Economics & Value Created
What Would Have Happened Without Treatment?
Without treatment: water cut in the most affected wells would have remained at 84–88% or deteriorated further, with no mechanism for self-correction.
Value Created After PDS Treatment (13 months)
| Benefit Item | Value |
|---|---|
| Incremental oil revenue (76,425 bbl × $75/bbl) | $5,731,875 |
| Reduced water handling (39,940 bbl × $5/bbl) | $199,700 |
| Total gross benefit | $5,931,575 |
Investment & ROI
| Item | Value |
|---|---|
| Estimated PDS treatment cost (two treatments) | ~$500,000 |
| Net benefit | ~$5,431,575 |
| ROI | ~11.6x (1,160%) |
| Payback period | ~1 month |
Key Takeaways
- Every $1 invested returned nearly $12 in net value
- Payback in the first month after treatment
- Revenue increased AND water handling costs decreased
- Turned a financially threatened asset into a profitable operation
Conclusions
The PDS technology successfully addressed the negative consequences of water breakthrough in this heterogeneous carbonate reservoir — where conventional chemical technologies had previously failed:
- Stopped the water conduit – Reduced injectivity and increased injection pressure, confirming successful reduction of hydraulic conductivity in fractures and high-permeability zones.

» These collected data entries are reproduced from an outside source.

Relaxed surfaces of Sm2OS2 (P21/c)

Miller indices refer to the conventional cell with roughly a = 8.4 Å, b = 7.1 Å, c = 7.0 Å, beta = 99.0°. A slab's termination, or an adsorbate's site, needn't be the most stable one. Unless it was free, the lattice is the bulk crystal's, which may come from another functional.

A (10-2) slab (12 O, 24 S and 24 Sm atoms), relaxed in r2SCAN:
60
Lattice="7.0717 0 0 0 17.2342 0 0 0 25.8976" pbc="T T F"
S 6.122 1.392 7.867
S 4.485 10.009 7.867
Sm 4.065 3.032 8.566
Sm 6.542 11.649 8.566
O 3.003 1.126 8.707
O 0.533 9.744 8.707
S 5.322 5.504 9.262
S 5.286 14.121 9.262
Sm 6 8.267 9.395
Sm 4.607 16.884 9.395
S 1.671 4.171 9.499
S 1.865 12.788 9.499
Sm 1.045 1.272 9.752
Sm 2.49 9.889 9.752
O 4.09 8.314 10.647
O 6.517 16.932 10.647
Sm 3.158 6.191 10.891
Sm 0.378 14.809 10.891
S 4.567 2.477 11.226
S 6.04 11.094 11.226
S 0.958 7.933 11.354
S 2.578 16.55 11.354
Sm 6.771 4.22 11.554
Sm 3.837 12.837 11.554
O 0.636 2.12 11.872
O 2.9 10.738 11.872
Sm 6.103 0.624 12.732
Sm 4.505 9.241 12.732
S 5.156 6.288 12.833
S 5.452 14.905 12.833
S 1.916 4.981 13.064
S 1.62 13.598 13.064
Sm 2.567 2.028 13.166
Sm 0.969 10.645 13.166
O 4.172 0.531 14.026
O 6.436 9.148 14.026
Sm 0.301 7.049 14.343
Sm 3.235 15.666 14.343
S 6.113 3.336 14.543
S 4.494 11.953 14.543
S 1.031 0.175 14.671
S 2.505 8.792 14.671
Sm 3.913 5.077 15.007
Sm 6.694 13.695 15.007
O 2.981 2.954 15.25
O 0.554 11.572 15.25
Sm 4.581 1.38 16.146
Sm 6.026 9.997 16.146
S 5.401 7.098 16.399
S 5.206 15.715 16.399
Sm 1.072 3.002 16.502
Sm 2.464 11.619 16.502
S 1.75 5.765 16.635
S 1.786 14.382 16.635
O 6.539 1.525 17.19
O 4.069 10.142 17.19
Sm 3.006 8.237 17.331
Sm 0.53 16.854 17.331
S 2.587 1.26 18.031
S 0.949 9.877 18.031

A (10-2) slab with CO added as an adsorbate (1 C, 13 O, 24 S and 24 Sm atoms), relaxed in r2SCAN with the first 40 atoms held:
62
Lattice="7.0717 0 0 0 17.2342 0 0 0 25.8976" pbc="T T F"
S 6.122 1.392 6.617
S 4.485 10.009 6.617
Sm 4.065 3.032 7.316
Sm 6.542 11.649 7.316
O 3.003 1.126 7.457
O 0.533 9.744 7.457
S 5.322 5.504 8.012
S 5.286 14.121 8.012
Sm 6 8.267 8.145
Sm 4.607 16.884 8.145
S 1.671 4.171 8.249
S 1.865 12.788 8.249
Sm 1.045 1.272 8.502
Sm 2.49 9.889 8.502
O 4.09 8.314 9.397
O 6.517 16.932 9.397
Sm 3.158 6.191 9.641
Sm 0.378 14.809 9.641
S 4.567 2.477 9.976
S 6.04 11.094 9.976
S 0.958 7.933 10.104
S 2.578 16.55 10.104
Sm 6.771 4.22 10.304
Sm 3.837 12.837 10.304
O 0.636 2.12 10.622
O 2.9 10.738 10.622
Sm 6.103 0.624 11.482
Sm 4.505 9.241 11.482
S 5.156 6.288 11.583
S 5.452 14.905 11.583
S 1.916 4.981 11.814
S 1.62 13.598 11.814
Sm 2.567 2.028 11.916
Sm 0.969 10.645 11.916
O 4.172 0.531 12.776
O 6.436 9.148 12.776
Sm 0.301 7.049 13.093
Sm 3.235 15.666 13.093
S 6.113 3.336 13.293
S 4.494 11.953 13.293
S 1.031 0.176 13.421
S 2.506 8.797 13.419
Sm 3.908 5.078 13.757
Sm 6.695 13.694 13.757
O 2.982 2.954 13.998
O 0.547 11.571 14
Sm 4.584 1.379 14.895
Sm 6.017 10.001 14.889
S 5.406 7.094 15.144
S 5.207 15.717 15.15
Sm 2.459 11.603 15.248
Sm 1.073 2.998 15.251
S 1.753 5.759 15.397
S 1.788 14.375 15.386
O 6.541 1.524 15.943
O 4.064 10.143 15.952
Sm 3.007 8.231 16.136
Sm 0.532 16.85 16.078
S 2.59 1.257 16.78
S 0.928 9.872 16.788
C 4.731 7.642 18.228
O 5.568 7.404 18.939

A (10-2) slab with CO added as an adsorbate (1 C, 13 O, 24 S and 24 Sm atoms), relaxed in r2SCAN with the first 40 atoms held:
62
Lattice="7.0717 0 0 0 17.2342 0 0 0 25.8976" pbc="T T F"
S 6.122 1.392 6.617
S 4.485 10.009 6.617
Sm 4.065 3.032 7.316
Sm 6.542 11.649 7.316
O 3.003 1.126 7.457
O 0.533 9.744 7.457
S 5.322 5.504 8.012
S 5.286 14.121 8.012
Sm 6 8.267 8.145
Sm 4.607 16.884 8.145
S 1.671 4.171 8.249
S 1.865 12.788 8.249
Sm 1.045 1.272 8.502
Sm 2.49 9.889 8.502
O 4.09 8.314 9.397
O 6.517 16.932 9.397
Sm 3.158 6.191 9.641
Sm 0.378 14.809 9.641
S 4.567 2.477 9.976
S 6.04 11.094 9.976
S 0.958 7.933 10.104
S 2.578 16.55 10.104
Sm 6.771 4.22 10.304
Sm 3.837 12.837 10.304
O 0.636 2.12 10.622
O 2.9 10.738 10.622
Sm 6.103 0.624 11.482
Sm 4.505 9.241 11.482
S 5.156 6.288 11.583
S 5.452 14.905 11.583
S 1.916 4.981 11.814
S 1.62 13.598 11.814
Sm 2.567 2.028 11.916
Sm 0.969 10.645 11.916
O 4.172 0.531 12.776
O 6.436 9.148 12.776
Sm 0.301 7.049 13.093
Sm 3.235 15.666 13.093
S 6.113 3.336 13.293
S 4.494 11.953 13.293
S 1.026 0.171 13.423
S 2.501 8.798 13.423
Sm 3.925 5.052 13.806
Sm 6.693 13.701 13.756
O 2.957 2.938 13.987
O 0.553 11.579 13.997
Sm 4.573 1.394 14.893
Sm 6.023 10.011 14.894
Sm 1.062 2.997 15.246
S 5.402 7.135 15.16
S 5.202 15.719 15.152
Sm 2.461 11.635 15.251
S 1.732 5.767 15.415
S 1.784 14.39 15.388
O 6.531 1.531 15.945
O 4.063 10.16 15.942
Sm 2.99 8.264 16.08
Sm 0.521 16.857 16.082
C 4.612 4.389 16.439
S 2.582 1.267 16.784
S 0.941 9.901 16.784
O 4.863 4.425 17.538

- Reversed production decline – Significant water cut reduction from 84–61% down to 66–24% in responding wells.
- Rapid economic response – Typically within 1–2 months after treatment.
- Repeatable and scalable – Stronger effect after the second treatment, with more responding wells and longer-lasting results (up to 5+ months).
- Superior to conventional methods – Unlike polymer gels, silicates, and resins that failed in this field, PDS delivered sustainable, measurable results.
- Exceptional economics – ~$5.9 million gross benefit, ~$5.4 million net benefit, ROI > 1,100%, payback < 1 month.
- Transferred negative to positive – Turned a financially threatening water breakthrough situation into a profitable incremental oil recovery project.
This case study confirms that Polymer Dispersed Systems can effectively and selectively block high-permeability zones and fractures in carbonate reservoirs — directly addressing the root cause of premature water breakthrough where conventional technologies have failed, and delivering exceptional economic returns.